Despite having never had any live experience or time in a studio prior to the recording of Fever You Can’t Sweat Out, the album shows massive hints at their greatness. Wentz clearly saw this when he signed them, understanding that it would take some time to emerge, but there was greatness rising to the surface. There is an immaturity that can be heard on the album, even amongst its complexity - riffs could be better, Urie’s voice could be even stronger - yet it’s the same album that made me look at the possibilities of what you could with live music and made me want to pick up a microphone as a teenager. There is a grasp that Fever still has to this day on its listeners.

Bands should grow and evolve, and Panic! At The Disco continued to release new music despite a waning lineup that eventually lost Ross and bassist Jon Walker (who replaced Wilson shortly after the album was completed).
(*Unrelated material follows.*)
"place": "the second atomic layer of Si", "sort": "in place of Si", "height_over_the_boundary_A": -2.5, "neighbours": "4 Si at 2.52 to 2.58 Å", "replaces_atom": 11, "counts_as_the_interface": true, "energy_eV": {"r2SCAN": 0.08}, "potential_step_eV": {"r2SCAN": 0.1}}, {"relaxed_in": "r2SCAN", "place": "the second atomic layer of Si", "sort": "in place of Si", "height_over_the_boundary_A": -2.4, "neighbours": "4 Si at 2.55 to 2.61 Å", "replaces_atom": 7, "counts_as_the_interface": true, "energy_eV": {"r2SCAN": 0.02, "HSE06": 0.01}, "potential_step_eV": {"r2SCAN": 0.16, "HSE06": 0.11}}, {"relaxed_in": "r2SCAN", "place": "the first atomic layer of Si", "sort": "in place of Si", "height_over_the_boundary_A": -0.5, "neighbours": "1 O at 2.05 Å and 3 Si at 2.57 to 2.63 Å", "replaces_atom": 4, "counts_as_the_interface": true, "energy_eV": {"r2SCAN": 0.32}, "potential_step_eV": {"r2SCAN": 0.31}}, {"relaxed_in": "r2SCAN", "place": "the interior of SiO₂", "sort": "in place of Si", "height_over_the_boundary_A": 6.4, "neighbours": "4 O at 2.00 to 2.03 Å", "replaces_atom": 112, "largest_move_of_another_atom_A": 0.6, "moment_muB": {"r2SCAN": 0.5}, "counts_as_the_interface": false, "energy_eV": {"r2SCAN": 5.33}, "raises_the_upper_ends_levels_against_the_lowers_by_eV": {"r2SCAN": 2.56}}, {"relaxed_in": "r2SCAN", "place": "the interior of SiO₂", "sort": "in place of Si", "height_over_the_boundary_A": 8.3, "neighbours": "4 O at 2.00 to 2.03 Å", "replaces_atom": 110, "moment_muB": {"r2SCAN": 0.5}, "counts_as_the_interface": false, "energy_eV": {"r2SCAN": 5.49}, "raises_the_upper_ends_levels_against_the_lowers_by_eV": {"r2SCAN": 2.54}}, {"relaxed_in": "r2SCAN", "place": "the interior of SiO₂", "sort": "as an interstitial", "height_over_the_boundary_A": 9.2, "neighbours": "5 O at 2.73 to 3.09 Å and 1 Si at 3.92 Å", "moment_muB": {"r2SCAN": 0.7}, "counts_as_the_interface": false, "energy_eV": {"r2SCAN": 1.03}, "raises_the_upper_ends_levels_against_the_lowers_by_eV": {"r2SCAN": -2.25}}], "change_in_an_electrons_potential_energy": {"about": "In r²SCAN, with the dopant on that lowest site: the median over the other atoms in slices of 4 Å, against the deep atoms of Si.", "height_over_the_boundary_A": [-30, -27, -23, -18, -13, -9, -6, -2, 2, 6, 10, 14, 16], "eV": [-0.01, -0.01, 0.0, 0.0, 0.03, 0.08, 0.1, 0.14, 0.14, 0.16, 0.16, 0.16, 0.16]}, "why_null": ["For r²SCAN's segregation energy from SiO₂, HSE06's segregation energy from SiO₂, r²SCAN's partition energy, HSE06's partition energy and the lower density's energy from SiO₂: inside SiO₂ the dopant trades charge with Si, so that its energy there is largely that of charging the slab, and depends on its depth."], "structures": {"about": "Cartesian positions in Å, both relaxed in r²SCAN. The doped one has the lowest site at the interface, and began from PET-MAD's relaxed structure. Atoms count from 1.", "cell": [[6.668, 0.0, 0.0], [0.0, 9.4299, 0.0], [0.0, 0.0, 60.9829]], "boundary_z": 37.24, 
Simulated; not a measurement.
{"material": "Pm-3m ScAl₃(100) on P4/mmm NbRu(101)", "family": "joints between two conductors", "design": {"substrate": "NbRu", "film": "ScAl3", "fit": 1}, "method": "One abrupt interface between two stoichiometric slabs in vacuum, at 0 K, with the film strained to the substrate. Indices are on the axes of each space group's standard setting. Each crystal was relaxed beforehand in r²SCAN+rVV10 in VASP. The learned potential PET-MAD ranked its faces and endings, and with D3 chose the arrangement, and but for magnetic metals and some other magnets set the film's thinning and inner displacements and each slab's far face, which DFT holds as they are. r²SCAN+rVV10 in our DFT code (PAW, 480 eV, dipole correction) relaxed up to 6 Å on each side of the interface, and the same atoms of each slab alone, for up to three pairs of endings. The values are those of the pair with the highest work of separation less the cost of its two cuts, which is the potential's less what the bare slabs gain in DFT.", "check_against_measurements": {"summary": "The works were compared with published values for 30 pairs. The 6 pairs of solid elements, whose values rest on estimated surface energies, were 0.27 J/m² off (root mean square), but the 24 of a metal on a carbide, nitride or boride, mostly measured as liquid drops and then raised by 28% (the median by which the solid metals' calculated surface energies exceed their liquids' measured surface tensions), were 1.3 J/m² too high on average, and their differences hardly beat predicting none (1.15 against 1.26 J/m²). The work functions of 41 faces, nearly all of elements, were 0.31 eV off, and 0.11 eV too low on average. Works between other compounds, and the distance, are unchecked. About a fifth of the library was added after this comparison: most of its magnets, ordered alloys and semimetals, every crystal of over 24 atoms, and those with Pr, Nd or a noble gas.", "properties": {"work of separation": {"bar": "missed, with an error in a change of 1.18 J/m², against a bar of 0.45 and 1.44 for predicting no change", "least_change_taken_as_resolved": "1.45 J/m²"}, "contact potential": {"bar": "missed, with an error in a change of 0.41 eV, against a bar of 0.30 and 0.82 for predicting no change", "least_change_taken_as_resolved": "0.45 eV"}}}, "warnings": ["Nothing tests how far the two crystals would react in time, or whether this interface could be grown. Other faces, endings or oxygen contents can give very different values."], "substrate": {"formula": "NbRu", "space_group": "P4/mmm", "lattice_lengths_A": [3.039, 3.039, 3.399], "face": "(101)", "cells_in_the_ending": 1, "outer_planes_before_relaxing": "NbRu, NbRu at 2.3 Å", "on_the_relaxed_bare_face": "each element's outermost atom lies at a depth of 0.0 Å for Nb and 0.2 Å for Ru", "bare_work_function_eV": 4.51}, "film": {"formula": "ScAl3", "space_group": "Pm-3m", "lattice_lengths_A": [4.079, 4.079, 4.079], "face": "(100)", "cells_in_the_ending": 1, "outer_planes_before_relaxing": "Al₂, ScAl at 2.0 Å", "on_the_relaxed_bare_face": "each element's outermost atom lies at a depth of 0.0 Å for Al and 2.1 Å for Sc", "note": "The lattice lengths are the unstrained crystal's, and the bare levels the strained film's.", "bare_work_function_eV": 4.44}, "fit": "5 cells of ScAl₃(100) on 6 of NbRu(101), with [02-1] along [010], in 83.1 Å² and 132 atoms; the film is strained by +0.0% and −0.1% in the plane and +0.3% along its normal", "values": {"work_of_separation_J_per_m2": 3.8, "shortest_distance_across_A": 2.49, "contact_potential_eV": -0.06}, "standard_errors": {}, "definitions": {"work_of_separation_J_per_m2": "The energy to part the interface into two relaxed slabs, with the film still strained.", "shortest_distance_across_A": "The shortest distance between an atom of the substrate and one of the film.", "contact_potential_eV": "The film's work function less the substrate's, on the bare faces that join."}, "search": ["the learned potential PET-MAD, with D3's dispersion, relaxed 32 placings of 2 pairs of endings, and has a work of separation of 4.14 J/m² for this one", "NbRu ends, before relaxing and in one cell of its face, in NbRu, NbRu at 2.3 Å", "ScAl₃ ends, before relaxing and in one cell of its face, in Al₂, ScAl at 2.0 Å"], "other_endings": ["in the same DFT with ScAl₃ ending in ScAl, Al₂ at 2.0 Å, which ranks 0.45 J/m² behind: contact potential −0.74 eV and work of separation 3.31 J/m², with a bare work function of 3.77 eV for ScAl₃ and Sc–Ru nearest across (its joined cell's furthest atom, of Nb, moved 0.38 Å)"], "bonding": "shortest distance across 2.49 Å (Al–Ru, the film's atom first); contacts within 1.17 times their covalent radii and 0.7 Å of both atoms' shortest: Al–Ru 15.6 per nm² at 2.49–2.86 Å, Al–Nb 19.2 per nm² at 2.66–3.22 Å", "structure": {"cell_A": [[9.116, 0.0, 0.0], [0.0, 9.118, 0.0], [0.0, 0.0, 38.4]], "symbols": "Nb Ru Nb Ru Nb Ru Nb Ru Nb Ru Nb Ru Nb Ru Nb Ru Nb Ru Nb Ru Nb Ru Nb Ru Nb Ru Nb Ru Nb Ru Nb Ru Nb Ru Nb Ru Nb Ru Nb Ru Nb Ru Nb Ru Nb Ru Nb Ru Nb Ru Nb Ru Nb Ru Nb Ru Nb Ru Nb Ru Nb Ru Nb Ru Nb Ru Nb Ru Nb Ru Nb Ru Sc Al Al Al Sc Al Al Al Sc Al Al Al Sc Al Al Al Sc Al Al Al Sc Al Al Al Sc Al Al Al Sc Al Al Al Sc Al Al Al Sc Al Al Al Sc Al Al Al Sc Al Al Al Sc Al Al Al Sc Al Al Al Sc Al Al Al", "substrate_atoms": 72, "positions_from_the_learned_potential_A": [[0.0, 3.11, 7.28], [1.53, 0.83, 7.51], [0.0, 0.82, 9.58], [1.52, 3.11, 9.49], [0.0, 3.04, 11.82], [1.52, 0.76, 11.82], [0.04, 0.3, 14.01], [1.51, 2.48, 14.3], [9.0, 2.49, 16.54], [1.58, 0.22, 16.36], [0.11, 0.14, 18.6], [1.51, 2.4, 18.56], [0.0, 7.66, 7.28], [1.53, 5.39, 7.51], [0.0, 5.38, 9.58], [1.52, 7.67, 9.49], [0.0, 7.6, 11.82], [1.52, 5.32, 11.82], [0.02, 4.76, 13.99], [1.54, 7.07, 14.16], [0.05, 7.04, 16.25], [1.49, 4.75, 16.38], [8.91, 4.82, 18.62], [1.55, 7.12, 18.46], [3.04, 3.11, 7.28], [4.56, 0.83, 7.51], [3.04, 0.82, 9.58], [4.56, 3.11, 9.49], [3.04, 3.04, 11.82], [4.56, 0.76, 11.82], [3.07, 0.27, 14.02], [4.58, 2.49, 14.29], [3.05, 2.5, 16.41], [4.61, 0.23, 16.37], [3.31, 0.25, 18.74], [4.6, 2.59, 18.56], [3.04, 7.66, 7.28], [4.56, 5.39, 7.51], [3.04, 5.38, 9.58], [4.56, 7.67, 9.49], [3.04, 7.6, 11.82], [4.56, 5.32, 11.82], [3.03, 4.76, 14.01], [4.54, 7.05, 14.17], [3.05, 7.05, 16.37], [4.51, 4.76, 16.37], [2.8, 4.74, 18.74], [4.56, 6.99, 18.46], [6.08, 3.11, 7.28], [7.6, 0.83, 7.51], [6.08, 0.82, 9.58], [7.6, 3.11, 9.49], [6.08, 3.04, 11.82], [7.6, 0.76, 11.82], [6.09, 0.3, 14.0], [7.61, 2.5, 14.24], [6.22, 2.51, 16.53], [7.65, 0.15, 16.22], [6.32, 0.18, 18.62], [7.62, 2.5, 19.4], [6.08, 7.66, 7.28], [7.6, 5.39, 7.51], [6.08, 5.38, 9.58], [7.6, 7.67, 9.49], [6.08, 7.6, 11.82], [7.6, 5.32, 11.82], [6.05, 4.77, 14.0], [7.6, 7.06, 14.12], [6.05, 7.07, 16.25], [7.56, 4.83, 16.22], [6.0, 4.85, 18.6], [7.61, 7.05, 18.24], [7.62, 2.5, 31.1], [6.71, 8.88, 31.12], [8.53, 0.68, 29.09], [5.79, 1.59, 29.09], [7.62, 2.5, 27.02], [6.71, 8.88, 27.02], [8.52, 0.68, 25.01], [5.77, 1.58, 24.98], [7.61, 2.5, 23.04], [6.63, 8.88, 22.93], [8.29, 0.69, 21.03], [5.64, 1.7, 20.82], [0.32, 7.97, 31.1], [8.53, 5.24, 31.12], [1.24, 6.15, 29.09], [7.62, 7.06, 29.09], [0.32, 7.97, 27.02], [8.53, 5.23, 27.02], [1.26, 6.14, 24.97], [7.62, 7.06, 24.99], [0.28, 7.97, 22.99], [8.6, 5.23, 22.93], [1.22, 6.06, 20.8], [7.61, 7.06, 20.71], [3.97, 0.68, 31.1], [3.06, 7.06, 31.12], [4.88, 7.97, 29.09], [2.15, 8.88, 29.09], [3.97, 0.67, 27.02], [3.06, 7.05, 27.02], [4.85, 7.97, 24.97], [2.14, 8.87, 24.98], [3.89, 0.68, 22.91], [3.06, 7.06, 22.86], [4.9, 8.05, 20.8], [1.84, 8.78, 20.84], [5.79, 6.15, 31.1], [4.88, 3.41, 31.12], [6.71, 4.32, 29.09], [3.97, 5.24, 29.09], [5.79, 6.14, 27.02], [4.88, 3.41, 27.02], [6.71, 4.31, 25.01], [3.97, 5.24, 24.98], [5.84, 6.14, 22.99], [4.9, 3.4, 22.94], [6.93, 4.31, 21.03], [4.27, 5.34, 20.84], [2.15, 4.32, 31.1], [1.24, 1.59, 31.12], [3.06, 2.5, 29.09], [0.32, 3.41, 29.09], [2.15, 4.32, 27.02], [1.24, 1.58, 27.02], [3.06, 2.5, 24.97], [0.35, 3.42, 24.98], [2.22, 4.31, 22.91], [1.21, 1.6, 22.94], [3.06, 2.5, 20.69], [0.47, 3.3, 20.82]], "relaxed_positions_A": [[0.0, 3.11, 7.28], [1.53, 0.83, 7.51], [0.0, 0.82, 9.58], [1.52, 3.11, 9.49], [0.0, 3.04, 11.82], [1.52, 0.76, 11.82], [0.04, 0.33, 14.02], [1.51, 2.49, 14.29], [8.98, 2.5, 16.57], [1.58, 0.21, 16.35], [0.07, 0.15, 18.53], [1.54, 2.34, 18.6], [0.0, 7.66, 7.28], [1.53, 5.39, 7.51], [0.0, 5.38, 9.58], [1.52, 7.67, 9.49], [0.0, 7.6, 11.82], [1.52, 5.32, 11.82], [-0.0, 4.76, 13.97], [1.54, 7.05, 14.16], [0.04, 7.04, 16.22], [1.49, 4.78, 16.36], [8.89, 4.78, 18.56], [1.55, 7.18, 18.47], [3.04, 3.11, 7.28], [4.56, 0.83, 7.51], [3.04, 0.82, 9.58], [4.56, 3.11, 9.49], [3.04, 3.04, 11.82], [4.56, 0.76, 11.82], [3.06, 0.29, 14.0], [4.57, 2.48, 14.29], [3.04, 2.49, 16.4], [4.59, 0.19, 16.35], [3.39, 0.26, 18.71], [4.55, 2.65, 18.6], [3.04, 7.66, 7.28], [4.56, 5.39, 7.51], [3.04, 5.38, 9.58], [4.56, 7.67, 9.49], [3.04, 7.6, 11.82], [4.56, 5.32, 11.82], [3.02, 4.76, 13.98], [4.54, 7.05, 14.16], [3.04, 7.05, 16.35], [4.5, 4.76, 16.35], [2.71, 4.73, 18.7], [4.53, 6.92, 18.47], [6.08, 3.11, 7.28], [7.6, 0.83, 7.51], [6.08, 0.82, 9.58], [7.6, 3.11, 9.49], [6.08, 3.04, 11.82], [7.6, 0.76, 11.82], [6.08, 0.33, 14.01], [7.6, 2.48, 14.25], [6.21, 2.5, 16.56], [7.64, 0.13, 16.22], [6.32, 0.22, 18.55], [7.61, 2.49, 19.38], [6.08, 7.66, 7.28], [7.6, 5.39, 7.51], [6.08, 5.38, 9.58], [7.6, 7.67, 9.49], [6.08, 7.6, 11.82], [7.6, 5.32, 11.82], [6.04, 4.76, 14.0], [7.6, 7.07, 14.09], [6.05, 7.06, 16.23], [7.56, 4.85, 16.23], [6.02, 4.84, 18.52], [7.6, 7.06, 18.28], [7.61, 2.5, 31.1], [6.7, 8.88, 31.13], [8.52, 0.67, 29.09], [5.79, 1.59, 29.09], [7.61, 2.49, 27.02], [6.7, 8.88, 27.03], [8.52, 0.68, 25.0], [5.76, 1.57, 24.98], [7.61, 2.5, 23.0], [6.64, 8.86, 22.88], [8.34, 0.7, 21.01], [5.65, 1.67, 20.82], [0.32, 7.97, 31.1], [8.52, 5.24, 31.13], [1.23, 6.15, 29.09], [7.61, 7.06, 29.09], [0.32, 7.97, 27.02], [8.52, 5.23, 27.03], [1.25, 6.14, 24.96], [7.61, 7.05, 24.97], [0.29, 7.98, 22.98], [8.58, 5.25, 22.88], [1.19, 6.07, 20.78], [7.62, 7.06, 20.77], [3.96, 0.67, 31.1], [3.05, 7.06, 31.13], [4.88, 7.97, 29.09], [2.14, 8.88, 29.09], [3.97, 0.67, 27.02], [3.05, 7.05, 27.03], [4.86, 7.97, 24.96], [2.14, 8.88, 24.97], [3.9, 0.67, 22.91], [3.05, 7.05, 22.84], [4.92, 8.03, 20.78], [1.86, 8.8, 20.8], [5.79, 6.15, 31.1], [4.88, 3.41, 31.13], [6.7, 4.32, 29.09], [3.97, 5.24, 29.09], [5.79, 6.14, 27.02], [4.88, 3.41, 27.03], [6.7, 4.31, 25.0], [3.97, 5.23, 24.97], [5.81, 6.13, 22.97], [4.89, 3.39, 22.89], [6.89, 4.29, 21.01], [4.25, 5.3, 20.81], [2.14, 4.32, 31.1], [1.23, 1.59, 31.13], [3.05, 2.5, 29.09], [0.32, 3.41, 29.09], [2.14, 4.32, 27.02], [1.23, 1.58, 27.03], [3.05, 2.49, 24.96], [0.34, 3.42, 24.98], [2.21, 4.31, 22.92], [1.22, 1.6, 22.89], [3.05, 2.49, 20.71], [0.46, 3.33, 20.82]], "largest_force_eV_per_A": 0.05}, "run_times": ["structure search with the learned potential PET-MAD and D3 (132 atoms): 153 s on 16 vCPUs (Intel Xeon).", "r²SCAN+rVV10 relaxation of a slab in our DFT code, 5 runs (60 to 132 atoms): 42 to 466 s each on 16 vCPUs (AMD EPYC, Intel Xeon).", "r²SCAN+rVV10 single point of a slab in our DFT code, 5 runs (60 to 132 atoms): 19 to 501 s each on 16 vCPUs (AMD EPYC, Intel Xeon)."]}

Urie and drummer Spencer Smith continued as a duo before Smith’s departure two albums later. Urie carried the flag and brought the full Vegas showman flair to the stage in arenas the world over, with songs from albums that were excellent, but were as far away from the songs that were written in a Maryland studio back in 2005. Glimpses of that time period would emerge now and then (take for example, “Crazy=Genius” on Death of a Bachelor), but Panic! would always find themselves tied back to Fever. In a way, it was a bit of a curse that Fever was so good. Even when Urie made exemplary albums like Bachelor or Pray For The Wicked, the comparisons to that debut would always come, even though the only song from that era remaining in the set list was “I Write Sins Not Tragedies”.

Nobody can predict what’s going to be a hit and what isn’t - anyone who tells you that they can is full of shit. Nobody knows what’s going to hit. I don’t think anyone - Wentz, the label heads at Fueled by Ramen, and certainly not the four teenagers from Las Vegas - thought that the little record-that-could they cobbled together over a period of three months would go on to become a global juggernaut, achieve quadruple platinum status, get them to headline arenas the world over, and become synonymous with the word “emo”. Despite its imperfections, A Fever You Can’t Sweat Out is undoubtedly a perfect album, and one of the finest of its era.